■ Work order: Reproduce exactly, and only, the lines running from the start of the entries below to the line containing "When a sheet".

■ Extracted data:
{"compound": "Ni", "space_group": "Fm-3m", "method": "r2SCAN+rVV10", "elastic constant C12 [GPa]": 178.4, "elastic constant C44 [GPa]": 148.8, "largest spin moment on one atom [μB]": 0.720, "Poisson's ratio (Hill average)": 0.291, "longitudinal speed of sound in a polycrystal [km/s]": 6.285, "transverse speed of sound in a polycrystal [km/s]": 3.414, "measured": "C12 147 GPa (fcc, single crystal), C44 123.5 GPa (single crystal, 298 K), ordered moment 0.62 μB (for Ni, neutron scattering), Poisson's ratio 0.31 (polycrystal, 295 K), longitudinal speed of sound 5700 m/s (293 K), transverse speed of sound 3078 m/s (293 K, unmagnetised, hard)"}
Computed values

When VAlCl₄I₂ (C2/m, monoclinic) is calculated with CAM-B3LYP, the magnetic moment is 0.25 μB per atom.

We ran r2SCAN+D3(BJ) on Ti5S4Se6 (C2/m) (C2/m order with 23% unlike pairs) and found that its DOS within ~0.4 eV of EF is 0.266 states/eV per atom and its total energy with respect to the C2/m configuration with 53% unlike-atom pairs is 1.945 meV/atom.

When the magnesium manganese mercury telluride MgMn₂Hg₂Te₅ (Cm, monoclinic) (non-spin-polarized) is calculated with DFT-PBEsol, the average volume per atom is 29.0 Å³/atom.

We ran r2SCAN+rVV10 on MgScZn intermetallic (P4/nmm, tetragonal) and found that its formation energy per atom is -0.17 eV per atom.

When C6Cl4O2 (P21/c) (-0.75% biaxial strain in the (001) plane) is calculated with GAM (remark: doubtful), the conduction-band effective mass is 4.90 mₑ.

When a sheet of ZrS2 is calculated with DFT-PBEsol, the electron affinity χ is 5.35 eV.

We ran RPA@r2SCAN on RuNi3 (Pm-3m) and found that its formation energy per atom is 0.19 eV per atom.

When SnSi₃CGe₃ (P3m1, trigonal) is calculated with DFT-r2SCAN, the formation energy per atom is 0.21 eV per atom.

When GdBa₂SbO₆ (Fm3̄m, cubic) is calculated with PBEsol+SOC, the maximum spin magnetic moment on a single atom is 6.716 μ_B and the maximum absolute site-resolved orbital moment m_orb is 0.016 μ_B.

We ran rev-vdW-DF2 on the manganese ruthenium chloride MnRuCl₆ (C2/m, monoclinic) (lattice parameters set to MnRuBr₆ values) and found that its DOS within ~0.2 eV of EF is 0.663 states/eV per atom, its DOS spin polarization near EF is -21.51 % and its maximum spin magnetic moment on a single atom is 4.142 μ_B.

When CoNi₅ intermetallic (C2/m, monoclinic) is calculated with MACE-MPA-0 (machine-learned potential), the average volume per atom is 10.9 Å³/atom.

When LiAs₃O₈ (C2/m, monoclinic) ((001)-plane biaxial strain: -1.5%) is calculated with DFT-r2SCAN, the unit-cell edge length a is 7.780 angstrom, the b-axis length is 5.206 angstrom, the length of lattice vector c is 6.693 angstrom, the density is 4.413 g/cm^3, the average nearest-neighbor distance is 1.715 angstrom and the shortest O–neighbor distance in the first coordination shell is 1.621 angstrom.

First-principles data

## AgPd8ZnZr2 [I4mm], middle pair
DFT (r2SCAN) results
cell parameter a: 5.714 angstrom
unit-cell parameter c: 23.20 angstrom
d_min(Zn–Zn): 3.897 angstrom

## NbCo3Li2O8 [P6_3mc], Sn substitutional on Co (SnCo), 1 in 6
DFT (PBEsol) results
cell parameter a: 5.776 angstrom
unit-cell parameter c: 9.359 angstrom
mean dopant-site bond length (CN = 6): 2.066 angstrom
volumetric strain based on volume per atom: 4.764 %

## In2AgSbTe2 [I-4m2]
DFT (r2SCAN) results
cell parameter a: 4.591 angstrom
unit-cell parameter c: 19.64 angstrom
ρ_calc: 5.731 g cm⁻³
average nearest-neighbor distance ⟨d_NN⟩: 2.807 angstrom
mean Sb–neighbor distance (4 nearest neighbors): 2.823 angstrom

## fergusonite-type MoCaO4
hybrid DFT (HSE06) results
cell parameter a: 5.240 angstrom
unit-cell parameter c: 11.46 angstrom

## In5AgLa [P4/mmm]
DFT (r2SCAN) results
cell parameter a: 4.874 angstrom
unit-cell parameter c: 7.612 angstrom

## MgAc2O4 [I4/mmm]
hybrid DFT (HSE06) results
cell parameter a: 3.945 angstrom
unit-cell parameter c: 13.09 angstrom

## Cd2B2O5 [P-1], Zn substitutional on Cd (ZnCd) (site 2 of 2), 1 in 8
DFT (r2SCAN) results
cell parameter a: 3.412 angstrom
b-axis length: 6.355 angstrom
unit-cell parameter c: 9.871 angstrom
mean dopant-site bond length (CN = 6): 2.193 angstrom
volumetric strain based on volume per atom: -2.205 %

## orthorhombic perovskite AlScO3, Pb substitutional on Sc (PbSc), 1 in 8
DFT (r2SCAN) results
cell parameter a: 5.247 angstrom
b-axis length: 7.264 angstrom
unit-cell parameter c: 4.980 angstrom
mean dopant-site bond length (CN = 8): 2.419 angstrom
volumetric strain based on volume per atom: 2.262 %

## Ge8Ru2AsP7 [P1], middle pair
hybrid DFT (HSE06) results
cell parameter a: 8.913 angstrom
b-axis length: 9.473 angstrom
unit-cell parameter c: 9.833 angstrom
d_min(As–As): 3.975 angstrom

## tetragonal WO3 [P4/ncc], Pd substitutional on W (PdW), 1 in 8
DFT (r2SCAN) results
cell parameter a: 5.209 angstrom
unit-cell parameter c: 7.898 angstrom
mean dopant-site bond length (CN = 5): 1.915 angstrom
volumetric strain based on volume per atom: -1.036 %

## ZnCoZr [P-62m]
DFT (r2SCAN) results
cell parameter a: 6.866 angstrom
unit-cell parameter c: 3.343 angstrom
ρ_calc: 7.867 g cm⁻³
average nearest-neighbor distance ⟨d_NN⟩: 2.548 angstrom
minimum nearest-neighbour distance: 2.436 angstrom

## AgTi2 [I4/mmm], Na substitutional on Ti (NaTi), 1 in 18
DFT (r2SCAN) results
cell parameter a: 2.935 angstrom
unit-cell parameter c: 12.04 angstrom
mean dopant-site bond length (CN = 12): 2.931 angstrom
volumetric strain based on volume per atom: 1.135 %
HSE06 hybrid DFT predicts that Na$_2$CAs$_2$ (I4/mmm) has a computed smallest direct gap of 1.377 eV and a median energy of the optical transitions of 2.790 eV.
rVV10 predicts that C$_2$H$_8$FNOGe (P-1) (at 4.5 GPa) has a computed smallest direct gap of 4.219 eV.
DFT (PBEsol) predicts that magnesium indium oxide (Cmce) has a computed smallest direct gap of 0.688 eV.
optB88-vdW gives Pb$_2$HgS$_2$Cl$_2$ (C2/m) (+1% biaxial strain in the (001) plane) a computed smallest direct gap of 2.419 eV.
HSE06@PBE predicts that KCdGeO$_3$F (P-6m2) has a computed smallest direct gap of 2.544 eV.
HSE06+D3 gives Sb$_4$SSe$_3$Te$_2$ (R3m) (-2% biaxial strain in the (0001) plane) a computed smallest direct gap of 0.726 eV, a hole mass (harmonic mean over directions) of 3.305 m_e, an energy relative to the unstrained cell of 7.068 meV/atom and a mean in-plane stress, positive in tension of -2.021 GPa.
PBE0 predicts that C$_2$H$_4$FNS (P-1) has a computed smallest direct gap of 4.908 eV.
PBEsol+D3(BJ) predicts that chalcopyrite copper aluminum disulfide (I-42d) (+4.5% shear strain between [100] and [001]) has a computed smallest direct gap of 1.977 eV. As measured, unstrained CuAlS2 (chalcopyrite, I-42d) has a band gap of 3.5 eV.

Task: estimate the r2SCAN meta-GGA result for fcc ScH2.
Answer: magnetic moment per atom 0.00 μB per atom

Task: estimate the DFT-LDA result for γ-TiAl.
Answer: spin-fluctuation contribution μs to the electron-electron repulsion 0.44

■ Task response:
{"compound": "Ni", "space_group": "Fm-3m", "method": "r2SCAN+rVV10", "elastic constant C12 [GPa]": 178.4, "elastic constant C44 [GPa]": 148.8, "largest spin moment on one atom [μB]": 0.720, "Poisson's ratio (Hill average)": 0.291, "longitudinal speed of sound in a polycrystal [km/s]": 6.285, "transverse speed of sound in a polycrystal [km/s]": 3.414, "measured": "C12 147 GPa (fcc, single crystal), C44 123.5 GPa (single crystal, 298 K), ordered moment 0.62 μB (for Ni, neutron scattering), Poisson's ratio 0.31 (polycrystal, 295 K), longitudinal speed of sound 5700 m/s (293 K), transverse speed of sound 3078 m/s (293 K, unmagnetised, hard)"}
Computed values

When VAlCl₄I₂ (C2/m, monoclinic) is calculated with CAM-B3LYP, the magnetic moment is 0.25 μB per atom.

We ran r2SCAN+D3(BJ) on Ti5S4Se6 (C2/m) (C2/m order with 23% unlike pairs) and found that its DOS within ~0.4 eV of EF is 0.266 states/eV per atom and its total energy with respect to the C2/m configuration with 53% unlike-atom pairs is 1.945 meV/atom.

When the magnesium manganese mercury telluride MgMn₂Hg₂Te₅ (Cm, monoclinic) (non-spin-polarized) is calculated with DFT-PBEsol, the average volume per atom is 29.0 Å³/atom.

We ran r2SCAN+rVV10 on MgScZn intermetallic (P4/nmm, tetragonal) and found that its formation energy per atom is -0.17 eV per atom.

When C6Cl4O2 (P21/c) (-0.75% biaxial strain in the (001) plane) is calculated with GAM (remark: doubtful), the conduction-band effective mass is 4.90 mₑ.

When a sheet of ZrS2 is calculated with DFT-PBEsol, the electron affinity χ is 5.35 eV.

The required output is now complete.